§ 14-48. Prohibited conduct in commercial establishments where alcohol is consumed.  


Latest version.
  • (a)

    Purpose. It is the purpose of this section to regulate commercial establishments where alcohol is consumed in order to promote the health, safety, and general welfare of the citizens of the city, and to establish reasonable and uniform regulations to prevent the deleterious secondary effects of various forms of nudity and physical contact in such establishments between patrons and employees of the establishment. The provisions of this section have neither the purpose nor effect of imposing a restriction on the content or reasonable access to any communicative materials or performances, including sexually oriented materials or performances. Neither is it the purpose nor effect of this ordinance to condone or legitimize the distribution or presentation of obscene material or conduct.

    (b)

____________________

— Problem requirements —
According to the ordinance section on prohibited conduct in commercial establishments where alcohol is consumed, whose health, safety, and general welfare is the regulation meant to promote? Please answer in a few words.

____________________

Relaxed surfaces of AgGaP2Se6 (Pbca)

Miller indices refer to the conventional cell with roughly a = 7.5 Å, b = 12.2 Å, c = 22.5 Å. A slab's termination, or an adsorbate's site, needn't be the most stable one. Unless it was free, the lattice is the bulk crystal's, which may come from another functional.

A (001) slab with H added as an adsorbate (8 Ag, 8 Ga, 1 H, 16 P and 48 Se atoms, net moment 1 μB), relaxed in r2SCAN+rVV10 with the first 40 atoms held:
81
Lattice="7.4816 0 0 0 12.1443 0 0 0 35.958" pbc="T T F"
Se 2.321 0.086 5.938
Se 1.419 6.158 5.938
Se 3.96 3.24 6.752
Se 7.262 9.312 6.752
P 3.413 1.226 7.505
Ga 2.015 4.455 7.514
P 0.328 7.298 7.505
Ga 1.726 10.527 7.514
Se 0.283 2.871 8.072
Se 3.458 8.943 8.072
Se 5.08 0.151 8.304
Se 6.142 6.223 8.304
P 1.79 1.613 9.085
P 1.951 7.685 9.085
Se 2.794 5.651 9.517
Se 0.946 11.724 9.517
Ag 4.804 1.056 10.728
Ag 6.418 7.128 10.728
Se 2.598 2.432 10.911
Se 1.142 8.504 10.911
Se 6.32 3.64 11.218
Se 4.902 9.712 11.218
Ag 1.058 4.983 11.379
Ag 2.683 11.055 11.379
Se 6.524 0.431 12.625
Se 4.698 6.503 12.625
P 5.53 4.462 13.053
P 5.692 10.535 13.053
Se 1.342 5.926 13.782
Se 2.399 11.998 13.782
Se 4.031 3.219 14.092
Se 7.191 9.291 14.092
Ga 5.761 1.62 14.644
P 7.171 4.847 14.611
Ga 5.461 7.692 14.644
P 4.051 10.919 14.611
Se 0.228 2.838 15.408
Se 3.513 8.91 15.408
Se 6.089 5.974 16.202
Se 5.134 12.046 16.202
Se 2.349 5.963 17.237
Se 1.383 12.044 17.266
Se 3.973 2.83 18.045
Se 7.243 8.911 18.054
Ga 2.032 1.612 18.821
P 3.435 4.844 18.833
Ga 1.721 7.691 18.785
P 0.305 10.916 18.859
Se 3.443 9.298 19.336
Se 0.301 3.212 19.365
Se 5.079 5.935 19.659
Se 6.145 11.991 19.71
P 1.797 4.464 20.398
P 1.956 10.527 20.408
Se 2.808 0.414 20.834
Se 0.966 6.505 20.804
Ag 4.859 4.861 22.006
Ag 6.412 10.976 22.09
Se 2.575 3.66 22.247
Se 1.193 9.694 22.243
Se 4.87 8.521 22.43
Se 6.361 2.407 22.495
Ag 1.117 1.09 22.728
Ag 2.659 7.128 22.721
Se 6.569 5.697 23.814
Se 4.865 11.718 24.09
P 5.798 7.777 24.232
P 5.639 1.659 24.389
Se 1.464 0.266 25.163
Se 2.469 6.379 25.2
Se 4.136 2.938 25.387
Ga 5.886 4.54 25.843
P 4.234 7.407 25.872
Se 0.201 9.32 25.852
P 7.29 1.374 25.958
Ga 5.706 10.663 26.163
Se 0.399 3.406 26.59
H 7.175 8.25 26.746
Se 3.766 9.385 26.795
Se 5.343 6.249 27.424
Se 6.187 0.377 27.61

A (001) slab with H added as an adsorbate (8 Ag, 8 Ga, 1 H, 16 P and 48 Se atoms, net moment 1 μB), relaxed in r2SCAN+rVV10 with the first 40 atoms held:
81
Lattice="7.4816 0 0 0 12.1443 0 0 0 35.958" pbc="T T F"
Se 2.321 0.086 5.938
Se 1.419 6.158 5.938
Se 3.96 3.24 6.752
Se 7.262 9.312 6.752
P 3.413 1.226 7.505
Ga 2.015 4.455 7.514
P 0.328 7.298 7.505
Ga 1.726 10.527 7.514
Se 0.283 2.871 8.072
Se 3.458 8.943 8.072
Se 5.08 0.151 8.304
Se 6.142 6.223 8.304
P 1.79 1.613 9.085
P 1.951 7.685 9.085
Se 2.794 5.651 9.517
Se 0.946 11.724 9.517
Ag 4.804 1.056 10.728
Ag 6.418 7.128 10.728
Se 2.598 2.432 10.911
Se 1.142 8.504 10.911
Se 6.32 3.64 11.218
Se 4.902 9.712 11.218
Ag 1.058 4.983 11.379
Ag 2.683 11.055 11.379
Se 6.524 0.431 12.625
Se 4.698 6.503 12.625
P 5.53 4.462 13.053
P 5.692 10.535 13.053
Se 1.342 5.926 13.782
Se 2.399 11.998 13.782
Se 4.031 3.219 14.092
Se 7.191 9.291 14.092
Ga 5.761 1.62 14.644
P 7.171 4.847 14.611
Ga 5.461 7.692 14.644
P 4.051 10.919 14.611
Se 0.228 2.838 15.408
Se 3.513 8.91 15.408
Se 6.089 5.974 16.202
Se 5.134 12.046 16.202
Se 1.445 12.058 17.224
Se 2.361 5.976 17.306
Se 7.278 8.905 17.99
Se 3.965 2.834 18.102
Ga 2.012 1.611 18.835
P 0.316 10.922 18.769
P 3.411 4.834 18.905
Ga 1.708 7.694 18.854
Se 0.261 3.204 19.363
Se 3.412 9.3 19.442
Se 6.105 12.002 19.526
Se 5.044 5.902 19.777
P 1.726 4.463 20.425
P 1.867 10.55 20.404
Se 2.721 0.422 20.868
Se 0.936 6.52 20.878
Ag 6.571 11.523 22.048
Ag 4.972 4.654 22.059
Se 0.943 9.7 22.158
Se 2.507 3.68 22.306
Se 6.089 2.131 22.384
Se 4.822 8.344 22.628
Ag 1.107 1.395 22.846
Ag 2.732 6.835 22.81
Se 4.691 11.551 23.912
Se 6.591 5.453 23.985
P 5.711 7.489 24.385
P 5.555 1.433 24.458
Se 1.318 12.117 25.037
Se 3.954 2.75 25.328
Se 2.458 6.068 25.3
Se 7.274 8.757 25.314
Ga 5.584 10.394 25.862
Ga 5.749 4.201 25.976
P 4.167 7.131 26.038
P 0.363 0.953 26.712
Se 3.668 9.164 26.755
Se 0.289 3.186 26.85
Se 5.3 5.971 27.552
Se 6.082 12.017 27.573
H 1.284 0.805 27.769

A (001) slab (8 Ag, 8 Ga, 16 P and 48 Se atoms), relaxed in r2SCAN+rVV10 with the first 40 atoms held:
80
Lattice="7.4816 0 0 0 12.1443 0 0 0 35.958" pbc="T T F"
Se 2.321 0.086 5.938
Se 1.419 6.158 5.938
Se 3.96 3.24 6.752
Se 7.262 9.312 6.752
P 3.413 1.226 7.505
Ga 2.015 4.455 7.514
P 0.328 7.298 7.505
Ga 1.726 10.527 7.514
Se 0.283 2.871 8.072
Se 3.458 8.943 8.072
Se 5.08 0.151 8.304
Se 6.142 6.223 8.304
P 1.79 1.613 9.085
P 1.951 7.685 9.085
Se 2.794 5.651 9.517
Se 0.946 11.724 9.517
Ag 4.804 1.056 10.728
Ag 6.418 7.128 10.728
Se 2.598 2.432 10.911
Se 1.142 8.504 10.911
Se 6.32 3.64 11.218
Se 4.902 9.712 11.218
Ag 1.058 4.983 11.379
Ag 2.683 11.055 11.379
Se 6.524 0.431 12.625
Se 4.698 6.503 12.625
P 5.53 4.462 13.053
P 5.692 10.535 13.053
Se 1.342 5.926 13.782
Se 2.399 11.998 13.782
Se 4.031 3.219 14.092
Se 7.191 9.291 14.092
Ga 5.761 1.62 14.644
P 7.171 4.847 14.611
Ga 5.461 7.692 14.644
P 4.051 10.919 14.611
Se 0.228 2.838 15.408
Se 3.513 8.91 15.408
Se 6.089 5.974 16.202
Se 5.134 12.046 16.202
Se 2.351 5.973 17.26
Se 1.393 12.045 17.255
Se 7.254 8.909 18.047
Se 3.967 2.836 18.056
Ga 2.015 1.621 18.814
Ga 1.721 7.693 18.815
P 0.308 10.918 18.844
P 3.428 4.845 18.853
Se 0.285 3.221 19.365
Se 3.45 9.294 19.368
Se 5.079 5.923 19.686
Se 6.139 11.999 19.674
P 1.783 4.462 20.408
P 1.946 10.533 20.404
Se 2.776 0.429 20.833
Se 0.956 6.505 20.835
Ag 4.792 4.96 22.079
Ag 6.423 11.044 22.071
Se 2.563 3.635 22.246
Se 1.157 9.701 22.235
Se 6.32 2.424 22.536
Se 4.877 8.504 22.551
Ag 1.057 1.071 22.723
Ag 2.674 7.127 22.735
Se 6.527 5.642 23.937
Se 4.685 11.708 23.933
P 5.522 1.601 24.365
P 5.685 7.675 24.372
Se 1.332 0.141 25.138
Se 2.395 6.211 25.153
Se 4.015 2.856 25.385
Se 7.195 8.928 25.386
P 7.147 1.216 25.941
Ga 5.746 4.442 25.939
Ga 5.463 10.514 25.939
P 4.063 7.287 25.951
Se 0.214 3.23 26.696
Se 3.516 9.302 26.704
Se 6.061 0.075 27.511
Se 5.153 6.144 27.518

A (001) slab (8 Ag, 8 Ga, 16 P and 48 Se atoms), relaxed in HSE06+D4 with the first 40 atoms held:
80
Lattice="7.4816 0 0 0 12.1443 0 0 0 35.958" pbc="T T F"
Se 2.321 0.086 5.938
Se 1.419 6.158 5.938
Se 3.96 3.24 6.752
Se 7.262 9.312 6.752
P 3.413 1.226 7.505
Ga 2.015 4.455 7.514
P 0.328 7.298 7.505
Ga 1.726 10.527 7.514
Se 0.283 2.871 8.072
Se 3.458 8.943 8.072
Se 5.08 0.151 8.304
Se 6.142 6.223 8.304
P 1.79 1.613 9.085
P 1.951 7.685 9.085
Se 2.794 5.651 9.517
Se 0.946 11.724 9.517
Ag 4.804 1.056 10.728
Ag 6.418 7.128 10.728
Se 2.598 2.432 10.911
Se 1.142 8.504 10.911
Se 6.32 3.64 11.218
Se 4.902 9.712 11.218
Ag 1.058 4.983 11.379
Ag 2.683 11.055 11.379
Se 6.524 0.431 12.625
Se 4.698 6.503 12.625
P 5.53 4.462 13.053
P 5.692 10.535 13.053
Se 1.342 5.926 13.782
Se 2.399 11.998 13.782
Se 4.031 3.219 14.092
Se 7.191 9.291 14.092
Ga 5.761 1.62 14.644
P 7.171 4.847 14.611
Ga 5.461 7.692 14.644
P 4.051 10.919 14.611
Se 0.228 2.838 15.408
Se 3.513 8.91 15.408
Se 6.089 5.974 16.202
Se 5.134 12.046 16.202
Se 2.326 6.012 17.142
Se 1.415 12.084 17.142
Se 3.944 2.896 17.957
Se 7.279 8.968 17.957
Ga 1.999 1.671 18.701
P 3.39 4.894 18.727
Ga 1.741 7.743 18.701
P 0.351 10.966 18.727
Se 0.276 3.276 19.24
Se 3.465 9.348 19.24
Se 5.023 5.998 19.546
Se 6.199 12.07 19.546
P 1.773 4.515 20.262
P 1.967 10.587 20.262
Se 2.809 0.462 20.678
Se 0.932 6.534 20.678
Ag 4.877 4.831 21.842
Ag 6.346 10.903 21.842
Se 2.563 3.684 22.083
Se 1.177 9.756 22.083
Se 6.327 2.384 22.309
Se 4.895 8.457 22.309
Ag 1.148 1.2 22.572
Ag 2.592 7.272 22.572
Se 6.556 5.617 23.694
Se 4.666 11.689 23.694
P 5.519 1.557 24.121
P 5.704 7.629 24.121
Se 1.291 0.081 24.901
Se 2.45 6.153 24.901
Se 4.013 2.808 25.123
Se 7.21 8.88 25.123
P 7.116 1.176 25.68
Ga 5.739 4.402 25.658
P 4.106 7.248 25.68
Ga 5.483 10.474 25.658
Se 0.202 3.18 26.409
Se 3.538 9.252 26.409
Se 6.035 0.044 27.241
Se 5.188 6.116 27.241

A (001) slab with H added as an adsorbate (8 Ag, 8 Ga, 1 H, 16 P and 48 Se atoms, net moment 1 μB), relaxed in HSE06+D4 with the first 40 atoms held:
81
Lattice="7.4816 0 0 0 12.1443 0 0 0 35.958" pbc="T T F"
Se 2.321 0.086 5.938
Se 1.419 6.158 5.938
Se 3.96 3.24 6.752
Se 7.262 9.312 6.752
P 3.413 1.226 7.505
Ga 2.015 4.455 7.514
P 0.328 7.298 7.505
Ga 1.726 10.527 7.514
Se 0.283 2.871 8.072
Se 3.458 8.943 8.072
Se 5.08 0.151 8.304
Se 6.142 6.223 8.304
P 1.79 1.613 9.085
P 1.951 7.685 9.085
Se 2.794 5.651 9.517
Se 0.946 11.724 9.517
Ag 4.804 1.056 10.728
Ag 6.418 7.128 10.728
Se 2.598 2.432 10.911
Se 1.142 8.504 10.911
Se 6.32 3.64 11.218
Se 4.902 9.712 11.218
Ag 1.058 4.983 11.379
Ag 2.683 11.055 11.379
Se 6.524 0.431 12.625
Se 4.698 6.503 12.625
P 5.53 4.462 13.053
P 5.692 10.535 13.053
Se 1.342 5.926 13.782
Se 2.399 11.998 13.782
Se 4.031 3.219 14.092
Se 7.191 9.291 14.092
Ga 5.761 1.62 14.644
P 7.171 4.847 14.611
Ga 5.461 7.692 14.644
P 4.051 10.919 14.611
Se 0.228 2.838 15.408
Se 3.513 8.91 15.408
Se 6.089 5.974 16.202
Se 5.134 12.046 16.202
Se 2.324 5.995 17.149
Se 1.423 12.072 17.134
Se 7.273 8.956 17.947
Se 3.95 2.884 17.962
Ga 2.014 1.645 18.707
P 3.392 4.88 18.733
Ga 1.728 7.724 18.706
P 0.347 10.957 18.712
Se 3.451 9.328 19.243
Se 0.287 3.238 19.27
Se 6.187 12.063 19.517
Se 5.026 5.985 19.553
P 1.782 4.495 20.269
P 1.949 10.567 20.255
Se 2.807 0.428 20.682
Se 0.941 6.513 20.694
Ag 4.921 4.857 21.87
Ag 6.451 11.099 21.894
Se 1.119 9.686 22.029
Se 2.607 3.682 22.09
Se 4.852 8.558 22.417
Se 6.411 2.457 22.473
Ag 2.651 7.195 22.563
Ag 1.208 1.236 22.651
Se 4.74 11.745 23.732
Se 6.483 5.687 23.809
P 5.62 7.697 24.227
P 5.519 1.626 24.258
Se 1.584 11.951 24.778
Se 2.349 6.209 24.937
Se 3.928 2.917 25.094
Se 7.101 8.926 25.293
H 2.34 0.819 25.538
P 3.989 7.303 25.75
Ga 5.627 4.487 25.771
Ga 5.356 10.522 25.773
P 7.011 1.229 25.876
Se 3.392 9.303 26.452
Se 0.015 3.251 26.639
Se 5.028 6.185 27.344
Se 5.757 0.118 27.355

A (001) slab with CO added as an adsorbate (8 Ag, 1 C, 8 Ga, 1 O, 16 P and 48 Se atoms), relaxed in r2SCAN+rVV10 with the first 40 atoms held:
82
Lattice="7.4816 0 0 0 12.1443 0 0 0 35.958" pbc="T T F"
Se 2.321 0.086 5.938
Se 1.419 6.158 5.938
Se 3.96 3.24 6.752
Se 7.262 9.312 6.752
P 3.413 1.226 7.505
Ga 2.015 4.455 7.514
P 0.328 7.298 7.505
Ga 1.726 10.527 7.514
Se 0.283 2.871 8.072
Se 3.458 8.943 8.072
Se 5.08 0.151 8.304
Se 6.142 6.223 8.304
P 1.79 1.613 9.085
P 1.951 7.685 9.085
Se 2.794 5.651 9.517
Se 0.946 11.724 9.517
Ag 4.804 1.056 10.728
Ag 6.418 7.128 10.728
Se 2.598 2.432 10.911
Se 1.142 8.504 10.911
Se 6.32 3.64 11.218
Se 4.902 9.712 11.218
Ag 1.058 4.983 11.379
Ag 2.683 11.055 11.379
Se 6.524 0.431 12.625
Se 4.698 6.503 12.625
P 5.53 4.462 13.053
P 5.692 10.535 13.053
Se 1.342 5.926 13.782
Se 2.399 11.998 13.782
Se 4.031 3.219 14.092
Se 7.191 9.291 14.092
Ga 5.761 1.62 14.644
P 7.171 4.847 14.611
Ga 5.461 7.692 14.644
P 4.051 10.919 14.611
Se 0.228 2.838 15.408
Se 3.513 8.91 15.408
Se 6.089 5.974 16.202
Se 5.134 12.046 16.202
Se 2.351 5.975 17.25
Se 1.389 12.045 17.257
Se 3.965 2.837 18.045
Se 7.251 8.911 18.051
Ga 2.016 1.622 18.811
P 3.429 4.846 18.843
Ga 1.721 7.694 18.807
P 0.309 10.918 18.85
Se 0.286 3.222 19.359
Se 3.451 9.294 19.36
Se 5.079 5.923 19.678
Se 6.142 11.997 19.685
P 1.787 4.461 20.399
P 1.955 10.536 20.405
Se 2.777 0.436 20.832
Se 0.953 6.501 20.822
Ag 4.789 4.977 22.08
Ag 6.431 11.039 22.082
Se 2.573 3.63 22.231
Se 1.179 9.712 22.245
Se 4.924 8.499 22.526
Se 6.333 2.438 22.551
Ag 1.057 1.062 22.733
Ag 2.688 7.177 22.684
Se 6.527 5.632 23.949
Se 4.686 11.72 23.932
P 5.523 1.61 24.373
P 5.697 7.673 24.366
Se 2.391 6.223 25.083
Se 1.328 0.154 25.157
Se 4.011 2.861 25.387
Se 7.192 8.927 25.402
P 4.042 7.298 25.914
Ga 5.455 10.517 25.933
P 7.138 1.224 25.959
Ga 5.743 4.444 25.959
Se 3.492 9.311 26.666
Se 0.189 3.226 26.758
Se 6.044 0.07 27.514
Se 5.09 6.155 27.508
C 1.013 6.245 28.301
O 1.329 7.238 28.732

____________________

— Answer —
The citizens of the city